Yeah, it's unfortunate we can't use a proper lattice here. But limited capacity is just necessary, and goes against the point of a lattice.

And I think we do need !=, == here. Supporting simple math like that will get us null checks and other stuff very easily.

So what is left is your point about

Being able to read, understand, and test each part in isolation is the benefit I'm after.

I agree to that in general. But does this PR not do that already? Look at how short and sweet constraint.h is. It defines a Term, a Constraint, and an eval operation. No more.

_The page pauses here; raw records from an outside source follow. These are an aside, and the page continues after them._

[PBE] T-lanthanum cuprate (I4/mmm, no. 139), +1% biaxial strain in the (001) plane: lattice strain Δd/d_0 of the (001) planes = -0.820 %
[r2SCAN] hexagonal InAlO3 (P6_3/mmc, no. 194): mean high-frequency relative permittivity = 3.636, n_∞ (orientational average) = 1.907, birefringence n_∥ − n_⊥ relative to the optic axis = -0.063
[LDA] rhombohedral ordered Al0.5Ga1.5O3 (R3, no. 146), -1.5% biaxial strain in the (0001) plane: average electron effective mass = 0.30 m₀
[LDA] trigonal SiSSe (P3m1, no. 156), on the lattice of GeSSe: theoretical electronic band gap = 0.45 eV
[r2SCAN] α-tantalum, -2% biaxial strain in the (001) plane: mean density of states in a window of roughly ±0.2 eV centred on E_F = 1.268 states/eV per atom, Fermi velocity averaged over the Fermi surface = 6.119 10⁵ m/s
[LDA] Ta2O5 (Cmmm): theoretical smallest direct gap = 2.675 eV; vs experiment: Ta2O5 (Amm2): band gap 4.0 eV (powder, diffuse reflectance)
[PET-OMAD-S (machine-learned potential)] rhombohedral ordered Si0.5Sn0.5 (R3m, no. 160): formation energy per atom = 0.14 eV/atom
[PBEsol] ordered GaSe0.5S0.5, sheet, +1% biaxial strain in its plane (remark: doubtful): EA = 4.11 eV
[PBE] rock-salt calcium selenide: average electron effective mass = 0.41 m₀
[r2SCAN] tetragonal ScCuCr2S4 (P4/mmm, no. 123): lattice parameter a = 4.471 angstrom, lattice constant c = 6.671 angstrom, crystal density = 4.244 g cm⁻³, nearest-neighbor distance averaged over all atoms = 2.335 angstrom, shortest center-to-vertex distance in the S coordination polyhedron = 2.346 angstrom, first-shell S bond distance (max.) = 2.346 angstrom
[MACE-MPA-0 (machine-learned potential)] orthorhombic NaBiZr2O6 (Amm2, no. 38) (remark: without LO-TO splitting): highest-frequency Γ mode without LO–TO splitting = 763 cm^-1
[PBEsol] CoSe (P63/mmc): atomic volume = 13.9 Å³ per atom; vs experiment: volume 15.12 Å³/atom (diffraction)
[r2SCAN] L12 MnNi3 (Pm-3m, no. 221), +1% biaxial strain in the (111) plane: DOS at the Fermi level = 0.423 states/eV per atom, Fermi velocity averaged over the Fermi surface = 4.602 10⁵ m/s, spin polarization around the Fermi energy = -26.06 %, largest on-site spin moment = 3.491 Bohr magnetons; vs experiment: unstrained MnNi3 (Pm-3m): ordered moment 3.18 μB (powder, for Mn, ordered, W = 0.905, neutron diffraction)
[GFN1-xTB (tight binding)] pseudobrookite magnesium dititanate: atomic volume = 9.9 Å³ per atom; vs experiment: volume 11.37 Å³/atom (diffraction)
[rigid-ion Morse (force field)] orthorhombic calcium orthostannate (Pbam, no. 55), +1.2% shear strain between [100] and [010]: E_strained − E_unstrained = 0.456 meV atom⁻¹, shearing stress (τ) = 0.925 GPa
[r2SCAN] La2Mn2N3Cl3 (P-6m2), on the lattice of In2Mn2N3Cl3: total magnetic moment per atom = 0.70 μB per atom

constraint.cpp is, similarly, very clear and obvious: evalPair evals a pair, just implementing the math basically. Which part is difficult to follow or in need of improvement?

Put another way, the current code in this PR is really, a minimal mathematical constraint system. It just does that, and in a simple and modular way.

I am not opposed to a larger amount of code, as in your PRs, if there is a benefit. I still don't see what it is, though? The key eval/implies code is not improved, in particular.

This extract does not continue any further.